Ultimately, yes; he will die no matter what.


As you get older this pedantry gets really tiring.


The good news is, you have less time to be annoyed by it


There is a deeper point here, not just pedantry. The point is that harm is a spectrum not a binary and one cannot meaningfully answer a question that assumes a binary.


Yes, there is a such a thing as a bad question after all.


Personally, my belief in my own immortality only increases the older I get. Yes, Socrates died, but he clearly wasn't smart if he died. Me, on the other hand? I'm batting a thousand.


(Tired quip “you must be new here”)

Yes, it is tiring. In this case, not really because it is at least for me, humorous in a Doc Martin sort of way. But elsewhere and on places like Reddit where the pedantry is often at best unjustified and at worst, wrong, it has made me spend less time on the sites.


Would it kill you? Well, ultimately yes..


Not necessarily. Could get hit by a car later the same day.


Unprovable.


He will be fine.
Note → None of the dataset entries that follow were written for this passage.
DFT results

Calculations on AlCd2AgS4 in I-42m, #121 with WC (remark: doubtful) yield a hole effective mass (harmonic mean over directions) of 1.256 mₑ. With HSE, we obtain for Zn2Co2Si in P-3m1, #164 an E_form of 0.09 eV/atom. With rVV10, we obtain for C3H12GaN in R3m an atomic volume of 9.2 A^3/atom. Experimentally, it has a volume of 9.78 Å³/atom (150 K, diffraction). Calculations on ordered Mg0.5Zn0.5Se0.5S0.5 in P1, #1 (under biaxial strain of -1.2% in the (001) plane) with GGA-PBEsol yield an energy relative to the unstrained structure of 1.727 meV/atom and a mean in-plane normal stress in the tension-positive convention of -1.038 GPa. Calculations on BeAg2GeS4 in I-4 (+1.12% shear strain between [110] and [001]) with GGA-PBEsol yield a frequency of the lowest Γ-point optical mode (negative values denote imaginary frequencies) of 35.73 cm^-1, a mean high-frequency relative permittivity of 7.849 and an orientationally averaged refractive index in the long-wavelength limit of 2.801. With r²SCAN, we obtain for Ag3CsBr4 in Pm-3m, #221 a mass density of 5.222 g/cm^3, a nearest-neighbor distance averaged over all atoms of 3.136 Å, a unit cell dimension a of 6.273 Å, a mean separation ⟨d⟩ between silver and its 6 closest neighbors of 3.136 Å and a mean separation ⟨d⟩ between cesium and its 6 closest neighbors of 3.136 Å. With r²SCAN, we obtain for ordered AlP0.5Sb0.5 in R3m, #160 (remark: without LO-TO splitting) a highest optical phonon frequency at Γ of 419 cm^-1. Calculations on ordered Sn0.6Si0.4 in Imm2, #44 (+1% uniaxial strain parallel to [010]) with SevenNet-l3i5 (machine-learned potential) yield a frequency of the lowest Γ-point optical mode (negative values denote imaginary frequencies) of 34.53 cm^-1. With GGA-PBEsol, we obtain for ZnCdMgSe3 in Cm, #8 (remark: doubtful) a static relative permittivity of 9.4. With r²SCAN, we obtain for AgNaF2 in P2_1/m, #11 (+1% uniaxial strain parallel to [100]) a unit cell dimension a of 4.728 Å, a b-axis lattice constant of 3.254 Å, a unit cell dimension c of 6.974 Å, a mass density of 5.246 g/cm^3, a nearest-neighbor distance averaged over all atoms of 2.290 Å and a shortest Ag nearest-neighbour distance of 2.363 Å. With r²SCAN, we obtain for ordered PbSnSe0.5Te1.5 in R3m, #160 an E_form of -0.42 eV/atom. Calculations on Ga3K3S3Te2Se in P31m, #157 with rVV10 yield an atomic volume of 29.6 A^3/atom.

DFT results

Crystal, Case, Functional, Remark, Isotropic hyperfine interaction with the indium-115 nucleus [MHz], Smallest-magnitude principal value of the ¹¹⁵In hyperfine tensor [MHz], Principal ¹¹⁵In hyperfine coupling constant of intermediate magnitude [MHz], Principal hyperfine parameter A_ii of ¹¹⁵In (largest in magnitude) [MHz]
amorphous InGaZnO4 generated with a cooling rate of 3 K/ps, "In atom (neighbours O at 2.03, 2.11 and 2.18 Å; H at 1.77 Å; nearest metal In at 3.06 Å; 1.77 Å from the defect) at an O vacancy holding one H (charge 0; as H on metal; the missing O was bonded to 3 In; nearest metals In at 2.1 Å, In at 2.1 Å, In at 2.2 Å, Zn at 2.9 Å and Ga at 3.5 Å)", r2SCAN, not checked against measurements; a learned potential made the glass; it may ionize in a larger cell; this method's Ga and In couplings were 30 to 70% too small in two measured radicals; the isotropic part lacks core polarization; this form is never the stable one in HSE06, 425, 389, 391, 494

HgTe (P3221) by rev-vdW-DF2 => frequency of the lowest Γ-point optical mode (negative values denote imaginary frequencies) 24.03 cm⁻¹
WMoP2I2 (P-6m2) by PBE+D3(BJ) => enthalpy of formation 0.15 eV/atom
MoRu$_2$Al (Fm$\bar{3}$m) by r2SCAN+rVV10 => incompressibility 268 GPa
Mg$_2$Zn$_3$O$_5$ (Cm) by rigid-ion Morse (force field) => frequency of the lowest Γ-point optical mode (negative values denote imaginary frequencies) 116.8 cm⁻¹
ScInGaN$_3$ (Cm) by LAK => CBM effective mass 0.23 m_0
HfZr$_2$VTe$_8$ (P3m1) by rev-vdW-DF2 => crystallographic density D$_x$ 6.972 g/cm^3, average nearest-neighbor distance 2.851 angstrom, lattice parameter a 3.877 angstrom, c 26.22 angstrom, average distance from the Te site to its 3 nearest neighbors 2.851 angstrom
CaSrZr$_2$O$_6$ (P4/mmm) by GGA-PBEsol => V/N 14.0 Å^3/atom
CuIrAl (Pmmm) by GGA-PBEsol => enthalpy of formation -0.23 eV/atom
Bi2Se3, sheet by PBE+D3(BJ) => ionization potential (IP) 5.94 eV
Hg$_3$Zn$_3$TeS$_2$Se$_3$ (P31m) by Stillinger-Weber (force field) => incompressibility 66 GPa
Rb$_2$CrF$_6$ (Fm$\bar{3}$m), (001) plane strained biaxially by +1% by GGA-PBE => calculated VBM–CBM gap 0.00 eV
Ga$_2$SeTe$_2$, two-dimensional (2D) nanosheet by GGA-PBEsol => enthalpy of formation -0.28 eV/atom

MVS gives monoclinic KAlS₂ [C2/c, no. 15] an onset of strong absorption (10 per μm) of 5.541 eV, a reflectance at 589 nm of 9.487 %, a refractive index at 589 nm of 1.890, an extinction coefficient at 589 nm of 0.000, a refractive index at 193 nm of 2.791 and an extinction coefficient at 193 nm of 0.750. rev-vdW-DF2 predicts that rhombohedral SiSbS₃ [R3̄, no. 148] has an onset of strong absorption (10 per μm) of 1.900 eV, a reflectance at 589 nm of 40.77 %, an extinction coefficient at 589 nm of 0.812, a refractive index at 193 nm of 1.955 and an extinction coefficient at 193 nm of 1.928.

According to GGA-PBE, SrO₂ (space group I4/mmm) has a magnetization M of 0.00 μB/atom.
According to r2SCAN+rVV10, Hf2Ta3C3Br (space group P-3m1) has a magnetization M of 0.00 μB/atom.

He might not still have his job in a few months but other that, he will be fine. 300 CPM isn't even close to dangerous. You get a higher dose every time you fly in an airplane, or go to La Paz, Bolivia.


According to https://www.mlive.com/news/2025/10/michigan-nuclear-plant-wo... he returned to work the next day (presumably at the nuclear reactor) and only suffered minor injuries due to the fall.


> They ingested some amount of cavity water

Isn't it much worse internally than hitting your outer skin?


Yes, but: depends on what he ingested. Deuterium/tritium cannot emit Alpha particles, the ones blocked by your outer/dead skin (also they're an order of magnitude more dangerous than the other at equivalent grey), so he's fine in that way (unless there is more in the pool, but that would be a bigger issue).

The issue with ingesting deuterium/tritium is that the dose will now have to be calculated/estimated per organ, and while I don't remember exactly how it's done, it's more complex than calculating the mSv he took (I can't give you more details, I'm not competent, I've observed a radiologist a week my bachelor year to decide which master I would do, I'm now working in software which should tell you everything)


I'm not an expert but it definitely doesn't sound like an immediate threat to his life.